For a company that's made as many big impacts on the world of retailing as Amazon, the phrase “quiet opening” doesn't exactly sound like standard operating procedure. This is the company, after all, that hit “60 Minutes” with Amazon Prime Air, a concept that can't even technically exist for some time yet due to FAA regulations. But with an oddly subdued note, Amazon rolled out Amazon Wallet, a customer-facing mobile wallet app that can currently be found on the Amazon App Store as well as on Google Play.

The Amazon Wallet app, at last report, allows the ability to store gift cards, sort same accordingly, and apply store and similar loyalty cards. Users can either scan or manually type in the relevant information, and the resultant cards are converted to barcode, QR code, text or image that the merchant can interact with accordingly, essentially getting the cards out of a user's purse, wallet or pocket—depending on the user's preference—and onto a mobile device.

That's a pretty good start, but reports suggest that the wallet is missing some features that most would regard as rather fundamental; specifically, the Amazon Wallet neither has the capacity to make or receive online payments nor does it have the ability to store and later use as needed credit or debit cards. It's not so much a wallet app as it is a folder app, storing only certain information and allowing access to same. But considering that Amazon Wallet is currently being shown as a beta app, at last report, it's safe to say that these missing features are likely to be forthcoming, and fairly soon.

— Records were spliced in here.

Simulation summary

compound, symmetry, case, theory, remark, result, experimental value
GaInNSb, R3m, "+2.4% biaxial strain in the (0001) plane, other dimensions held", DFT-PBEsol, doubtful, Fermi-surface average of vF 3.961 10⁵ m/s; strain energy 11.30 meV/atom, -
SnSiGe2, P3m1, +3% uniaxial strain along [1-100], DFT-HSE06, "doubtful: the step to a band edge, which was taken from another method's bands, may not hold here", theoretical bandgap energy 0.00 eV, -
Ta2O5, Pmm2, -, DFT-PBEsol, -, a-axis lattice constant 3.827 Å; b-axis lattice constant 7.306 Å; c lattice constant 6.183 Å; mass density 8.489 g/cm3; mean nearest-neighbor separation 1.930 Å; shortest bond length from O to its first coordination sphere 1.915 Å, Ta2O5 (rhombic): density = 8.2 g/cm³
RhMnNaF6, P4_2nm, -, PBE+U, -, magnetic moment per atom 0.00 μB per atom, -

Some have noted that Amazon offering a tool specifically designed to make purchases in the offline world would be almost counterproductive, but then, others suggest that Amazon wouldn't mind getting a cut of purchases made off of Amazon anyway. Consider the recent reports about Firefly, a tool on the Amazon Fire phone that essentially facilitates show rooming, a practice in which users look at products in brick-and-mortar locations and get information that's needed to make purchases, which are often concluded online. Firefly allows users to simply photograph a product and then get the available prices online. The release of a complete online wallet system, meanwhile, would cover the bases beautifully for Amazon.


Consider also the following: someone goes to the Big Box Store to find a new widget. Upon reaching the store, the user in question finds the widget of his or her dreams, and then pulls Amazon Fire to check prices online. The user then discovers the widget can't be had online, so he or she picks up the widget at the store, takes it to the counter, and then pays for it with Amazon Wallet. Now, Amazon loses a sale, but gets a cut of a transaction. Further, Amazon gets information; are there many users buying said widget? If so, Amazon knows to stock it. If not, Amazon can sleep safely knowing that it's not wasting a lot of warehouse space on a widget only a handful of people wanted in the first place.

While Amazon Wallet may not be a powerhouse right now, it may ultimately prove to be a powerhouse in the making, a valuable part of Amazon's overall operations that gives it a critical edge; dominance online, and a piece of the action in the real world as well.